Travis Fimmel stars as Ragnar Lothbrok in the History channel’s first scripted series ‘Vikings.’
They are akin to NASA astronauts or the pioneers of Silicon Valley — except they lived 1,300 years ago, and it was the high seas that demanded navigation, not outer space or the Internet.
The Vikings, who like those later explorers were driven by curiosity and armed with the latest innovations, also set out to conquer an uncharted world, the breadth and possibilities of which could not be entirely conceived.
Their struggles, both internal and external, are extravagantly brought to life in Vikings, the History channel’s ambitious nine-part drama series from Michael Hirst, creator of The Tudors. It has its premiere on Sunday. Propelled by the tale of the legendary Norse adventurer Ragnar Lothbrok, his family, and his band of followers, the lushly produced, effects-enhanced series dazzles with evocative scenery and dynamic displays of superherolike derring-do and physical stamina.
In this, its first scripted episodic regular series, History is following up on the spectacular ratings success of its scripted Hatfields & McCoys miniseries last spring and at the same time reaching out to an action-oriented young male demographic weaned on spectacular, sophisticated gaming.
“We’re putting everything behind it that we possibly can,” said Nancy Dubuc, president for entertainment and media for History’s parent, A&E Networks. “This is a topic that has always resonated with our viewers through our historical documentaries. Hopefully it’s very appealing to a core young male audience — I think there are some parallels to some of the video games that are being played today by young men.”
Dubuc said “two stars aligned” when the subject matter turned out to be a passion project for Hirst, who, besides Showtime’s popular series The Tudors and The Borgias, has to his credit the well-received 1998 film Elizabeth and other historical dramas. He had an interest in the Vikings dating back to a script he wrote about the ninth-century English monarch Alfred the Great, who successfully fought off those seaborne invaders.
For the elaborate History project, Hirst immersed himself in what had been written about Viking culture — basically documentation by outside observers since theirs was an illiterate society. He found the material limited and biased.
“They’re always the guys who break in through the door, slash up your house, and rape and pillage for no good reason, except that they enjoy the violence,” he said. “I wanted to tell the story from the Vikings’ point of view, because their history was written by Christian monks, basically, whose job it was to exaggerate their violence.”

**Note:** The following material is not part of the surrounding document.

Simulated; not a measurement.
{"formula": "LaZnFeSnO6", "space_group": "Pc", "property": "electronic permittivity and Born charges", "method": {"name": "HSE06 perturbation theory, with the ions held, on the structure from r²SCAN+U (U = 2.5 eV on Fe), in its magnetic order", "program": "dft", "known_error": "In our tests of HSE06 on 15 magnetic insulators, beside four in which it gave no value or didn't finish, the electronic permittivity was typically 6% from the measured one, and no crystal's mean error was much over 10%, except in two compounds of Eu, whose values were 20 and 51% too high."}, "notes": ["The indices and the reflectance, at normal incidence, hold well below the gap and above the vibrations, and the polarisability is by Clausius and Mossotti's relation. A single permittivity is a mean over directions, and the single index and the reflectance follow from the mean electronic permittivity. The principal indices are listed lowest first, and the birefringence is their spread.", "Tensors have x along a and y in the plane of a and b, and a Born tensor is that of the atom at its site's listed position, with a row for each direction of the field. An element's sites are numbered in the structure's order.", "The structure's stability wasn't tested in HSE06.", "The values leave out spin–orbit coupling.", "The remaining notes are on the crystal's structure and ground state.", "In our tests on oxides, the gap in r²SCAN with a U missed measured ones by 0.5 eV on average, and was about as often too wide as too narrow.", "r²SCAN+U can choose the wrong magnetic order, or give one to a crystal that really has none."], "structure": {"cell": {"a": 5.435, "b": 5.812, "c": 9.509, "beta": 124.7}, "sites": [["La", "2a", 0, 0.1948, 0], ["Zn", "2a", 0.4967, 0.1426, 0.4953], ["Fe", "2a", 0.7396, 0.2781, 0.2526], ["Sn", "2a", 0.2272, 0.2753, 0.7436], ["O", "2a", 0.0845, 0.0501, 0.3012], ["O", "2a", 0.3831, 0.4354, 0.2058], ["O", "2a", 0.4734, 0.0683, 0.6909], ["O", "2a", 0.5629, 0.2318, 0.0017], ["O", "2a", 0.8482, 0.2219, 0.4964], ["O", "2a", 0.9741, 0.455, 0.7988]], "relaxed_in": "r²SCAN+U (U = 2.5 eV on Fe)", "starting_structure": "a calculated one from the Alexandria database"}, "values": {"electronic_permittivity": 4.48, "refractive_index": 2.12, "principal_refractive_indices": [2.099, 2.108, 2.145], "birefringence": 0.046, "reflectance_below_the_gap": 0.129, "electronic_polarisability_Å3_per_formula_unit": 15.8, "electronic_permittivity_tensor": [[4.6, 0, 0.03], [0, 4.45, 0], [0.03, 0, 4.41]], "born_charges_e": [{"site": "La", "mean": 4.16, "tensor": [[4.31, 0.39, 0.13], [0.43, 4.01, -0.06], [-0.02, 0.03, 4.16]]}, {"site": "Zn", "mean": 2.18, "tensor": [[2.42, 0.24, -0.04], [0.19, 1.9, -0.01], [-0.01, -0.07, 2.24]]}, {"site": "Fe", "mean": 3.86, "tensor": [[3.96, 0.03, 0.16], [-0.17, 3.85, 0.04], [0.04, 0.09, 3.76]]}, {"site": "Sn", "mean": 4.47, "tensor": [[4.42, 0.25, -0.19], [-0.17, 4.62, 0.11], [0.11, -0.04, 4.36]]}, {"site": "O1", "mean": -2.46, "tensor": [[-2.61, 0.47, 0.09], [0.48, -2.42, 0.28], [0.02, 0.18, -2.35]]}, {"site": "O2", "mean": -2.5, "tensor": [[-2.8, 0.6, -0.47], [0.56, -2.75, -0.34], [-0.47, -0.41, -1.94]]}, {"site": "O3", "mean": -2.36, "tensor": [[-2.49, 0.3, -0.02], [0.34, -2.27, -0.27], [0.01, -0.16, -2.32]]}, {"site": "O4", "mean": -2.54, "tensor": [[-2.66, -0.01, 0.04], [0.09, -1.78, -0.11], [0.06, -0.08, -3.18]]}, {"site": "O5", "mean": -2.33, "tensor": [[-2.09, -0.05, 0.07], [-0.07, -2.02, 0.07], [0.05, 0.04, -2.87]]}, {"site": "O6", "mean": -2.49, "tensor": [[-2.46, 0.75, 0.22], [0.69, -3.15, 0.55], [0.21, 0.62, -1.87]]}]}, "ground_state": {"method": "r²SCAN+U", "program": "dft", "energy_above_hull_meV_per_atom": 120, "magnetic_order": "antiferromagnetic"}, "run_times": {"this_property": ["HSE06 single point (40 atoms, 12 k-points, spin-polarised): 74 s on 16 vCPUs (Intel Xeon).", "HSE06 DFPT permittivity and Born charges with their ground state (40 atoms, 12 k-points, further k-points of its own for the field's response, spin-polarised): 17 min on 32 vCPUs (Intel Xeon).", "Together these used 9.2 vCPU-hours."]}}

Not that brawn, brutality, and blood don’t play a central role. Well-muscled bodies abound, and battles are frequent, vivid, and skillfully choreographed. When the Vikings themselves aren’t being beheaded or gruesomely punished for running afoul of the local chieftain (Gabriel Byrne), Lothbrok (the Australian actor Travis Fimmel), and his men are leading savage slaughters on foreign villages and monasteries. Women in the cast (led by Katheryn Winnick as Lothbrok’s wife) can also handily wield their shields.
Despite History’s mantle of preserving and purveying an accurate picture of the past, hewing to the letter of historical accuracy wasn’t possible in the case of a dramatic series based on fragmented documentation, hence a large degree of dramatic license was employed.
“I especially had to take liberties with Vikings because no one knows for sure what happened in the Dark Ages,” Hirst said. “Very little was written then.” The bottom line, he explained, was: “We want people to watch it. A historical account of the Vikings would reach hundreds, occasionally thousands, of people. Here we’ve got to reach millions.”
Precise accuracy proved evasive on many levels. The production designer, Tom Conroy, relied upon Scandinavian museums for many of his visual references but still found that he had to piece a lot of things together.
While metal works from the Vikings’ post-Iron Age culture have survived, Conroy said, he was hard put to replicate authentic fabrics and woods. One of the biggest challenges he faced, he added, was improvising lighting sources for Viking homes and halls, which had no windows, making engaging photography of a strictly realistic interior setting impossible.
The production also designed two 56-foot-long Viking ships and commissioned custom furniture from India, where open-air markets provided many of the series’ props, including metal goblets and other everyday items.
The role of high technology — in this case a matter of a crude compass and ships capable of navigating violently churning oceans as deftly as shallow inland rivers — is a particularly germane facet of Vikings, lending the series an unexpected resonance in today’s society grappling with the cyberfrontier.
“The Vikings had no pottery, they didn’t read, they didn’t write,” Hirst said. “At the same time they were way ahead of other people in boatbuilding and navigation. They discovered America hundreds of years before Columbus. They had the technology to build a boat, but it wasn’t about the boat. It was about: Where is it going to take you?"
Vikings, with a budget reported at $40 million, represents History’s biggest series investment to date, and Dubuc said she is optimistic it will reach beyond the channel’s core male audience and pull in female viewers too.
“This is the intersection of what really works for us, when you take a big what-you-think-you-know title and combine it with: Oh, gee, I didn’t know that,” she said. “I expect it to outperform any other unscripted or documentary series that we’ve ever done, but I’m realistic about it against Hatfields & McCoys.”